Beaded jewelry becomes the means by which Maasai women form their own micro-finance company: Olorien/SIMOO. Susan’s compound is the meeting place where as many as thirty women regularly gather to create traditional and contemporary pieces of jewelry. In addition to the income from their jewelry sales the women raise chickens to sell eggs at the market. Extra vegetables are also sold at market. Now when Susan travels to Bucks County she brings jewelry created by women from the co-op. She keeps a ledger of all sales so that the money can be returned to each specific woman.
Olorien also partners with HairZing, an American company owned by Francesca Kuglen and Hollie Montgomery. The women support female crafters in developing countries by offering their products for sale on Hairzing’s website. The partnership with Olorien becomes more solid in 2008 and 2009 when the two executives travel to Kenya in order to meet with the women and assist them in ways to improve the marketing of their jewelry.
We at MCEP were aware that Susan traveled to Washington DC last June; but we had no details. Now as I interview her and ask about her 2014 visit, there’s a backstory to her representing the Maasai culture from the Olosho oibor village at the Smithsonian Festival 2014.
“For forty-eight years, the Smithsonian Folklife Festival has gathered people from around the globe on the National Mall to celebrate the best of the human spirit.”
So begins the introduction on the Festival’s 2014 website about this event.

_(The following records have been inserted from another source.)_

Relaxed surfaces of Zr2ON2 (C2/c)

Miller indices refer to the conventional cell with roughly a = 9.7 Å, b = 5.6 Å, c = 5.8 Å, beta = 124.2°. A slab's termination, or an adsorbate's site, needn't be the most stable one. Unless it was free, the lattice is the bulk crystal's, which may come from another functional.

A (310) slab (20 N, 10 O and 20 Zr atoms), relaxed in PBEsol:
50
Lattice="5.7109 0 0 -2.5934 9.0908 0 0 0 26.6413" pbc="T T F"
Zr -0.305 3.767 7.76
N 3.505 3.445 8.1
N 2.468 6.745 8.349
O -0.991 8.842 8.422
O 4.163 0.232 8.496
Zr 0.534 7.391 8.566
Zr 2.656 1.63 8.796
N 0.663 2.394 8.794
N -0.345 5.465 8.799
Zr 3.179 5.211 9.399
Zr 3.106 8.421 9.601
N 0.872 7.609 10.56
N 2.535 1.778 10.809
Zr 0.393 2.496 10.848
O 1.706 4.475 10.788
N 3.777 6.679 10.909
O 4.57 3.941 11.068
Zr 0.058 5.772 11.164
N 5.408 0.621 11.303
Zr 3.412 0.176 11.853
Zr 2.968 3.389 12.342
N 0.947 2.833 12.991
Zr 3.466 6.889 12.954
O -0.883 8.717 13.148
N -0.204 6.041 13.193
N 3.846 1.843 13.448
O 1.931 8.257 13.494
Zr 0.176 0.994 13.687
N 2.695 5.05 13.651
Zr 0.674 4.495 14.299
Zr 0.23 7.708 14.788
N -1.767 7.263 15.338
Zr 3.584 2.112 15.477
O -0.929 3.942 15.574
N -0.135 1.205 15.732
Zr 3.248 5.387 15.794
N 1.107 6.106 15.833
O 1.936 3.409 15.853
N 2.769 0.274 16.082
Zr -2.058 8.554 17.04
Zr 0.463 2.672 17.242
N 3.986 2.419 17.842
N 2.979 5.49 17.847
Zr 0.986 6.253 17.845
Zr 3.108 0.492 18.075
O -0.521 7.651 18.145
O 2.039 8.133 18.22
N 1.174 1.139 18.292
N 0.137 4.438 18.541
Zr 3.947 4.117 18.881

Kenya and China will be the featured Nations where their cultures of “… song and story, movement and craft in tow, exemplars of traditional genres demonstrate practices that continue to resonate in our modern world.” This picture is of the Kenyan and Chinese participants also from the 2014 Smithsonian Festival’s website.
Susan’s adventure begins when a Kajiado County Cultural Coordinator (the County where Olosho oibor is located) comes to interview the singing group in her village. Susan is a member of this group and they are one of three Maasai singing groups from different regions that will be interviewed. All the singers travel to Nairobi for a second audition at the Sports and Culture House. As each singer is interviewed individually, Susan’s responses are noticed. They ask about the jewelry she wears and she thoroughly describes the meaning of the colors and designs.
Susan is asked to return to Nairobi, minus the singing group. She is asked to talk about aspects of her Maasai culture. She describes her jewelry, the tasks of building manyattas and Maasai wedding ceremonies. She shines brighter than the brightest star in the dark Kenyan sky! Her multiple travels to Bucks County are proof of what results after speaking many times before hundreds of students and academics at schools or colleges, and to professionals at organizations. These life experiences of her visits to America as well as her ability to speak distinctive English and having a valid Visa are the perfect resume that eventually take her to the 2014 Smithsonian Festival.
Susan speaks warmly about her two weeks in America. The Festival ran from June 22 until July 7. Each day from 11 a.m. until 5 p.m. she joins other Maasai on the Mall surrounding the reflecting pond. Each of the Maasai are sheltered in a separate tent and available to describe their unique cultural knowledge to tourists. Other Maasai representing their culture at the Festival include a woman and man storyteller, a musician, a carving artist, a weaver and a hair braider. The participants enjoy an outing to Williamsburg and when I tease Susan by asking if ‘room service’ was most fun, she giggles instead of answering my question. She keeps in touch by cell phone with the hair braider–having made a lasting friend from her trip to America.
Susan and Francis’ two sons Ezekiel and Amos mentioned in my previous post, The Compound in Olosho Oibor Village are continuing their education–one at a prestigious boarding school, the other in his first year of college. They represent the next generation that will continue the legacy of their Maasai culture.